FASB (Finally) Backs Fair-Value Accounting for Cryptocurrency Assets

Cryptocurrency enthusiasts don’t exactly seem like rule-following types. In fact, defying convention likely makes up much of crypto’s appeal for many digital-token owners. Pesky things like accounting standards probably don’t even show up on their radar screens.

On the other hand, accounting for crypto assets is kind of a big deal to publicly traded companies – seeing as they’re regulated by the federal government. Certainty on that issue has been in short supply, but the Financial Accounting Standards Board inched closer last week to arriving at a permanent standard by endorsing fair-value accounting for crypto assets.

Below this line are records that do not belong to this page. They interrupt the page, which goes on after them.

compound & symmetry & case & functional & remark & result \\
\hline
Si2ON2 & Cmc21 & Ta on Si's site & DFT (r2SCAN) & this charge state isn't settled & tantalum Bader net charge at a total defect charge of +1 2.71 e; tantalum Bader net charge at a total defect charge of 0 2.33 e; tantalum Bader net charge at a total defect charge of -2 2.05 e; tantalum Bader net charge at a total defect charge of -4 1.91 e \\
hydroxylated monoclinic HfO2(-111), with 2.3 terminal OH and 2.3 bridging OH per nm² & - & C atom (bonded to 2 H, C and Si) of intact adsorbed Si(nPr)(OMe)3, coverage 0.76 per nm² & r2SCAN+rVV10 & - & length of the shortest carbon–hydrogen bond 1.09 Å; longest C-H bond distance 1.10 Å; C-C bond distance 1.53 Å; d_C-Si 1.89 Å; vertical position with respect to the top non-H surface atom prior to adsorption 1.8 Å \\
Al1 Pt1 & P2₁3 & Al randomly substituted for Pt, concentration 12% on the platinum sublattice, 6.2 per 100 sites overall & DFT (PBEsol) & - & atomic RMSD from ideal lattice sites 0.16 Å; largest principal strain against the perfect crystal at equal volume (in any cell, uncertain by up to 2 points) 0.5 % \\
an isolated pair of neutral As and I atoms & - & lowest electronic state found, head-on collision, by centre-of-mass energy & scalar-relativistic Hartree-Fock & not checked against measurements & turning-point distance for a collision energy of 1 eV 2.088 Å; turning-point distance for a collision energy of 3 eV 1.963 Å; turning-point distance for a collision energy of 10 eV 1.747 Å; turning-point distance for a collision energy of 30 eV 1.493 Å; turning-point distance for a collision energy of 100 eV 1.181 Å; turning-point distance for a collision energy of 300 eV 0.918 Å \\
third transition state in the aqueous cleavage of the Si-O bond of Si(OH)3-OSi(OH)3 (a cluster model of SiO2) by water (helped by NH4⁺) & - & 3 further explicit waters, etchant at 1 mol/L, associative path; at this point: H transfer & B3LYP-D4/C-PCM & - & length of the Si–O bond to the leaving group 1.890 Å; magnitude of the imaginary wavenumber 579 1/cm \\
deprotonation of aqueous [CeCl(H₂O)₇]³⁺ to give [CeCl(OH)(H₂O)₆]²⁺ and H⁺ & - & - & ωB97M-V/SMD//B3LYP-D4 with 12 explicit outer waters & this method missed its lab check; the method's mean absolute error on like measurements is 1.6 log units & acid ionization constant (pK_a) at 25 °C 0.3; ΔG°_rxn(25 °C) 1.7 kJ mol⁻¹ \\
amorphous In-Zn mixed oxide with a molar In-to-Zn ratio of 5:1 & - & In atom (bonded to 5 O at 2.08 to 2.24 Å) (the higher in coupling of 2 such), undefected host, quenched structure no. 2 & LAK on r2SCAN geometries & such values missed their lab check, which had only other elements; a learned potential made the glass & indium-115 quadrupolar coupling C_Q 283 MHz \\
β-Si₃N₄(0001) slab carrying 6.0 OH and 6.0 NH surface groups per nm² & - & reaction O-[C3H9Si]* + MoO2Cl2 → O-MoOCl2(O[C3H9Si])* at a full inhibitor layer of (dimethylamino)trimethylsilane (bound by SiMe3(NMe2) + H* → SiC3H9* + C2H7N; 2.0 per nm²), less one molecule per cell,, 1.50 nm² supercell & HSE06-D3(BJ)//r2SCAN+rVV10 & not checked against measurements; the slab has a lower form & reaction energy from the separated reactants to the adsorbed products -0.48 eV \\
polar o-Hf₀.₅Zr₀.₅O₂ co-doped on the cation sublattice with Ga (3.12%) and Ta (3.12%) & - & fully relaxed, single Hf₁₅Zr₁₅GaTaO₆₄ SQS & hybrid DFT (HSE06) & - & mean static dielectric constant at fixed strain 23.3; static dielectric constant for E ∥ a (long axis), clamped cell 19.8; low-frequency dielectric constant along [010], clamped cell 25.4; low-frequency dielectric constant along [001], the polar axis, at constant strain 24.8 \\
formation of CH₃N* and CH* from CH₃NCH* on (021)-oriented C49-TiSi₂ with silicon termination (axis convention a < c < b) & - & - & rev-vdW-DF2 & not checked against measurements & reaction energy for separately adsorbed reactants and products -1.06 eV \\
a-TiO₂ with a surface OH coverage of 4.1 per nm² & - & inhibitor layer of trimethoxy(propyl)silane (bound by Si(nPr)(OMe)3 + H* → SiC5H13O2* + CH4O), 1.46 nm² supercell & r2SCAN+rVV10 & this method missed its lab check on layers' densities and losses; one patch of a glass that a learned potential made; sensitive to the site & saturation coverage, until sites run out or further molecules gain over 0.8 eV less than the first 2.0 molecules per nm² \\
the Σ55 (756)[11-2] symmetric tilt grain boundary in fcc Rh & - & - & RPBE & the same calculation in r2SCAN missed its lab check & γGB 1.098 J m⁻² \\
amorphous In-Ga mixed oxide with a molar In-to-Ga ratio of 1:2 & - & O atom (neighbours Ga at 1.96 Å (which has 4 O), Ga at 2.01 Å (5 O), In at 2.14 Å (6 O), In at 2.48 Å (6 O); 2.43 Å from the defect) at an O vacancy (charge +1; the missing O was bonded to 3 Ga; nearest metals Ga at 1.6 Å, Ga at 1.9 Å, Ga at 2.2 Å, In at 3.2 Å and Ga at 3.7 Å) & LAK on r2SCAN geometries & a learned potential made the glass; this form is never the stable one in HSE06 & local s spin magnetization inside the PAW sphere 0.007 electrons; p-electron spin moment of the atom within its PAW sphere 0.042 electrons \\
H-terminated 4H-SiC(000-1) & - & neutral N atom on C's site, 0.98 nm² surface cell & r2SCAN+rVV10 & its electronic state is in doubt & Bader charge of the N atom (in the top atomic layer) -2.03 e \\
Ga1 In1 O4 Zn1 & P2/m & complex of tungsten on the indium site and a gallium vacancy defect, Ga and Zn ordered in rows, charge +2, spin 1, on the In site with 6 O at a mean 2.19 Å, about C1 symmetry, nucleus: Zn with 4 O at 1.92 to 2.00 Å, 4.09 Å from the atom with the most spin & DD-PBE0 on HSE06 geometries & - & net unpaired spin inside the atomic Voronoi polyhedron 0.017 electrons \\
freestanding (001)-oriented monoclinic ZrO₂ (P21/c) thin film with a thickness of 8 cation layers & - & 2 O replaced by 2 F apiece on each surface per 27 Å² cell & one-shot HSE06 on r2SCAN+rVV10 orbitals and geometries & not checked against measurements; the k-mesh can miss a band edge & Eea relative to the bulk conduction-band edge (mean of both sides) 4.76 eV \\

As such, bitcoin and other digital tokens would get treated as financial assets under accounting best practices, allowing companies to recognize their appreciation and declines in value in real time. The move will probably please most companies and the accountants who do their books, as the board noted that “an overwhelming majority of stakeholders favored fair-value measurement.”

Absent any hard-and-fast rules for crypto accounting, corporations have been forced to use the standard for indefinite-lived intangible assets in their financial reporting. That means effectively treating their crypto assets like intellectual property and assessing their value annually. Therefore, if the value falls below the price at which the assets were bought, the companies incur a write-down on their financial statements. However, they can’t record gains until they sell their holdings.

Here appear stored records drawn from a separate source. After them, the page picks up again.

First-principles data

compound & symmetry & system & functional & remark & result & observed \\
\hline
In₂ZnLi₂ & I4₁/amd, No. 141 & - & DFT (r2SCAN) & - & energy of formation -0.26 eV per atom & - \\
AgBaTeCl & P4/nmm, No. 129 & - & r2SCAN+rVV10 & - & net moment 0.00 μB per atom & - \\
CaCN₂ & P6₃/mmc, No. 194 & - & DFT-PBEsol & - & net moment 0.00 μB per atom & - \\
AgTlTe & Pnma, No. 62 & - & DFT (r2SCAN) & - & volume 28.5 Å³ per atom & volume = 27.63 Å³/atom (diffraction) \\
SrAl2O(BO3)2 & R32 & - & DFT (r2SCAN) & without LO-TO splitting & top optical phonon 1289 cm⁻¹ & - \\
PbInSrH & P3m1, No. 156 & element: Sr & PBEsol, harmonic & - & root-mean-square displacement of Sr along one axis at 298 K by PBEsol 0.160 Å & - \\
UTm₂SrO₇ & Cmcm, No. 63 & - & DFT (r2SCAN) & - & energy above competing phases 76 meV/atom & - \\
IrSn & P-62m & - & phonons alone in r2SCAN, at 300 K & - & mean free path of electrons at 300 K in r2SCAN 28.5 nm & - \\
Cd₈Te₇Cl₂ & Cm, No. 8 & - & r2SCAN+rVV10 & - & net moment 0.00 μB per atom & - \\
BiRb₂SbTe₄ & P2/m, No. 10 & - & r2SCAN+rVV10 & - & static permittivity 41.8 & - \\
PdGeSe & Pmn2₁, No. 31 & - & r2SCAN+rVV10 & - & net moment 0.00 μB per atom & - \\
SnCu₂S₂ & P3̄m1, No. 164 & - & DFT (r2SCAN) & - & hole mass in the heaviest direction 1.021 mₑ; holes' distance to the next band at their edge 0.74 eV; mean mass of the heavier carrier 0.58 mₑ & - \\
IrThY₃I₅ & Cm, No. 8 & - & r2SCAN+rVV10 & - & largest atomic moment 0.09 μB; magnetisation 0.03 T; size of the spin polarisation at Fermi level 3 % & - \\
KSbTe2 & R-3m & temperature: 300, carriers: holes, doping: 19 & AMSET in r2SCAN with spin-orbit coupling & - & Seebeck coefficient with 10¹⁹ holes per cm³ at 300 K by AMSET 534 μV/K & - \\
Nb₂O₅ & Pmmn, No. 59 & non-spin-polarized & r2SCAN+rVV10 & - & energy of formation -2.90 eV per atom & Nb2O5 (phase not stated): formation enthalpy = -463.2 kcal/mol (298 K) \\
Tb2Rh3In & P-3m1 & - & a learned potential, quasi-harmonic to first order, on a structure that the potential relaxed and DFT didn't & - & mean linear thermal expansion at 300 K by a learned potential 10.3 10⁻⁶/K; mean linear thermal expansion from 300 to 1000 K by a learned potential 10.5 10⁻⁶/K; mean Grüneisen parameter at 300 K by a learned potential 1.83; thermal pressure coefficient at 300 K by a learned potential 4.01 MPa/K; thermal expansion along a at 300 K by a learned potential 12.1 10⁻⁶/K; thermal expansion along b at 300 K by a learned potential 12.1 10⁻⁶/K & - \\
Sr3PbO4 & Pm-3m & - & DFT (r2SCAN) & - & energy of formation -2.52 eV per atom & - \\
MgZr2S3 & P-3m1 & - & DFT (r2SCAN) & - & width of the hyperbolic range of photon energy 0.77 eV; chroma C* 9; lightness L* 73; redness a* 5; yellowness b* 7; least plasma energy over polarisations 1.41 eV & - \\
SnMoNb & Cmcm, No. 63 & - & DFT (r2SCAN) & - & energy of formation 0.04 eV per atom & - \\
Ag₂Na₂I & R3̄m, No. 166 & - & r2SCAN+rVV10 & - & density 4.76 g/cm³; energy above competing phases 189 meV/atom; cohesive energy 2.43 eV/atom; states at Fermi level 0.15 per eV per atom & - \\
Pd₂LiH₂ & I4/mmm, No. 139 & element: Pd & a learned potential, harmonic, on a structure that the potential relaxed and DFT didn't & - & lowest optical phonon at Γ (negative if imaginary) by a learned potential 67 cm⁻¹; highest phonon at Γ without the LO shift by a learned potential 827 cm⁻¹; lowest phonon among the waves that double the cell (negative if imaginary) by a learned potential 39 cm⁻¹; most imaginary phonon (negative, or 0 if there is none) by a learned potential 0 cm⁻¹; top of the phonon spectrum by a learned potential 863 cm⁻¹; mean phonon frequency by a learned potential 393 cm⁻¹ & - \\
Nb2CSb2 & P-3m1 & - & r2SCAN+rVV10 & - & energy of formation -0.41 eV per atom & - \\
K₂GeCl₆ & P3̄m1, No. 164 & - & the Bethe-Salpeter equation (on r2SCAN's bands) & - & binding energy of the lowest singlet exciton by the Bethe-Salpeter equation 1.293 eV; height of the first bright exciton above the lowest singlet 597 meV; height of the lowest singlet exciton above the lowest triplet 230.1 meV & - \\
BeNiYSi & Cmcm, No. 63 & wavelength: 633, thickness: 10 & PBEsol, for the best-conducting or the mean polarisation & - & energy of the lowest plasmon for the best-conducting or the mean polarisation 15.34 eV & - \\
Zn2SbBF4 & P212121 & - & r2SCAN+rVV10 & - & net moment 0.00 μB per atom & - \\
ordered K₀.₅Li₁.₅Se & C2/m, No. 12 & - & DFT-PBEsol & - & electronic permittivity 4.19; lowest optical vibration at Γ 48 cm⁻¹; highest vibration at Γ, with the longitudinal shift 511 cm⁻¹; total width of the hyperbolic ranges 226 cm⁻¹ & - \\
Cs2PtI6 & Fm-3m & - & G₀W₀@r2SCAN (with r2SCAN's spin-orbit coupling added) & - & computed least direct gap by G0W0 with spin-orbit coupling 1.90 eV; computed excess of the least direct gap over the band gap by G0W0 with spin-orbit coupling 0.14 eV & - \\
Ti₂DyNaO₆ & P2₁/m, No. 11 & - & DFT (r2SCAN) & - & energy of formation -3.34 eV per atom & - \\
SrLi₆Si & R3̄m, No. 166 & - & DFT (r2SCAN) & - & energy of formation -0.11 eV per atom & - \\
CaB₂C₂ & I4/mcm, No. 140 & - & Boltzmann equation in r2SCAN & - & mean lattice thermal conductivity at 300 K by the Boltzmann equation in r2SCAN 34.94 W/(m K) & - \\
Bi₃HgRh₂ & Fmm2, No. 42 & - & DFT-PBE & - & energy of formation -0.07 eV per atom & - \\
cubic perovskite SrGeO₃ & - & - & DD-RSH-CAM with spin-orbit coupling & - & computed band gap 3.32 eV & band gap = 2.8 eV (cubic perovskite) \\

To be fair, even though fair-value accounting will make some companies’ balance sheets look healthier, the truth is that it offers transparency benefits that make financial statements more useful to investors, banks, regulators and the public. Cryptocurrencies have shown themselves to be nothing if not volatile over time. It doesn’t present an accurate picture of a company’s financial position if such investments can clearly appreciate in market value but only carry downside on the books. In the words of the FASB, “reflecting only the decreases in the value of crypto assets does not faithfully represent the underlying economics of those assets.”

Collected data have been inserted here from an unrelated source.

Computed values

Crystal	Space group	Theory	Remark	Result	experiment
Co3InC	Pm-3m	r2SCAN	-	volume per atom 11.2 Å^3/atom	-
NBBF	C2, monoclinic	r2SCAN	-	m_h* along c 2.3 mₑ; hole effective mass along b 4.1 mₑ	-
Ta5Ga2Si	I4/mcm	r2SCAN	-	unscreened Drude ħω_p 3.26 eV; lowest plasmon energy 20.20 eV; solar absorptance of an opaque sample 46 %; luminous transmittance T_lum for a 10 nm thin film 25 %; hyperbolic bandwidth 0.00 eV; average interband ε₂ between 800 and 2500 nm 33	-
TmAu3Al7	R-3c	r2SCAN	-	volume per atom 17.7 Å^3/atom	volume = 17.56 Å³/atom (diffraction)
NaCuCrCl6	C2, monoclinic	r2SCAN+U	-	b-axis electron effective mass 8.1 mₑ	-
AgCuF3	C2/c, monoclinic	r2SCAN	-	total magnetic moment per atom 0.00 μB/atom	-
ScMgNb	P4/nmm	r2SCAN	-	EFG tensor eigenvalue V_zz for Sc -0.19 ×10²¹ V/m²; asymmetry parameter η of the Sc EFG tensor 0.00; absolute value of eQV_zz/h at the scandium nucleus 1.01 MHz; frequency of the uppermost Sc NQR line 0.216 MHz; EFG tensor eigenvalue V_zz for Mg -0.33 ×10²¹ V/m²; asymmetry parameter η of the Mg EFG tensor 0.00	-
SrRh6SiP3	P-6m2, hexagonal	r2SCAN	metallic, and in good metals electrons carry most of the heat	ratio of bulk modulus to shear modulus 2.89; longitudinal speed of sound 5.89 km s⁻¹; shear sound velocity 2.87 km s⁻¹; average sound velocity 3.22 km s⁻¹; Debye temperature 393 K; minimum lattice thermal conductivity 1.1 W/(m·K)	-
Tl2InPu3O12	C2	r2SCAN	-	calculated E_gap 0.84 eV	-
PtGaSn	F-43m, cubic	r2SCAN	-	mean Bader charge on platinum atoms -1.36 e; mean Bader charge on gallium atoms 0.57 e; mean Bader charge on tin atoms 0.78 e	-
CaMg3Rh4	P4/mmm, tetragonal	r2SCAN	-	volume per atom 15.9 Å^3/atom	-
Y2Ni4Zn5	Fmmm	r2SCAN	-	small-sphere absorption in water over the 400–700 nm range 17 μm²/μm³; small-sphere absorption in water over the 700–1350 nm range 5.3 μm²/μm³	-
Hf4Cr2In5	P2/m, monoclinic	r2SCAN	-	electronic density of states at the Fermi level N(E_F) 0.35 per eV per atom	-
Fe4Pt5Au	P4/mmm	r2SCAN	-	ε″ (interband, 0.5 eV) 44; ε″ (interband, 0.75 eV) 29; ε″ (interband, 1 eV) 20; ε″ (interband, 1.25 eV) 21; ε″ (interband, 1.5 eV) 25; ε″ (interband, 2 eV) 26	-
Fe2Pd9Te	P4/mmm	r2SCAN	-	density of states at the Fermi level with spin-orbit coupling 0.69 per eV per atom	-
Mg5RhPd6	Immm, orthorhombic	r2SCAN	-	unscreened Drude ħω_p 3.90 eV; smallest principal value of unscreened ħω_p 3.50 eV; LSPR quality factor −ε′/ε″ (λ = 633 nm) 0.53; solar absorptance of an opaque sample 34 %; luminous transmittance T_lum for a 10 nm thin film 25 %; hyperbolic bandwidth 0.00 eV	-
La4Sb2Te	I-42d, tetragonal	r2SCAN+rVV10	-	antimony 5p occupation number per atom 3.6; centre of gravity of the occupied Sb 5p states with respect to the Fermi energy -2.52 eV; tellurium 5s occupation number per atom 1.6; centre of gravity of the occupied Te 5s states with respect to the Fermi energy -12.02 eV; tellurium 5p occupation number per atom 4.3; centre of gravity of the occupied Te 5p states with respect to the Fermi energy -3.91 eV	-
SrRuSn2	P21/m, monoclinic	r2SCAN	-	ruthenium 4d occupation number per atom 7.7; centre of gravity of the occupied Ru 4d states with respect to the Fermi energy -1.87 eV; tin 5s occupation number per atom 1.5; centre of gravity of the occupied Sn 5s states with respect to the Fermi energy -7.53 eV; tin 5p occupation number per atom 2.9; centre of gravity of the occupied Sn 5p states with respect to the Fermi energy -2.56 eV	-
Ca16Mg12Ga	Cm, monoclinic	r2SCAN	-	formation energy -0.06 eV per atom	-
BaAg9In4	I4/mcm	r2SCAN	-	barium 5p occupation number per atom 6.0; centre of gravity of the occupied Ba 5p states with respect to the Fermi energy -14.03 eV; silver 4d occupation number per atom 9.8; centre of gravity of the occupied Ag 4d states with respect to the Fermi energy -4.91 eV; indium 5s occupation number per atom 1.4; centre of gravity of the occupied In 5s states with respect to the Fermi energy -5.62 eV	-
NiRuSn4	I4/mcm, tetragonal	r2SCAN	-	spectral position of the reflectivity minimum 660 nm; R at the reflectance dip 47 %	-
NbFeSb	F-43m	r2SCAN	-	calculated minimum vertical gap between the valence and conduction bands 1.40 eV; calculated energy gap including spin-orbit interaction 0.74 eV	band gap = 0.51 eV (at an unstated temperature, from high-temperature transport measurements)
Na2MnGeF6	R3	r2SCAN+U	-	m_e* (∥ ab) 0.86 mₑ; effective electron mass in the c direction 1.1 mₑ	-
BiNiV2O8	P-3m1, trigonal	r2SCAN+U	-	nearest-neighbour V–O distance 1.61 Å; nearest-neighbour Ni–O distance 2.04 Å; nearest-neighbour Bi–O distance 2.29 Å	-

So, with that accounting issue out of the way, will more companies start investing in crypto? As of now, a small handful of companies have crypto in their holdings. Not surprisingly, the group includes automaker Tesla Inc., run by online performance artist Elon Musk. Meanwhile, one of the largest corporate crypto owners is a software company, MicroStrategy Inc., which owns a portfolio of digital tokens with an estimated value of approximately $2.5 billion.

Once companies can capture crypto valuation gains on their books, it stands to reason that more of them would want to add digital assets to their portfolios. Of course, a more popular accounting standard probably won’t do much to bolster crypto’s appeal with the nonconformists who helped turn crypto into a financial phenomenon in the first place.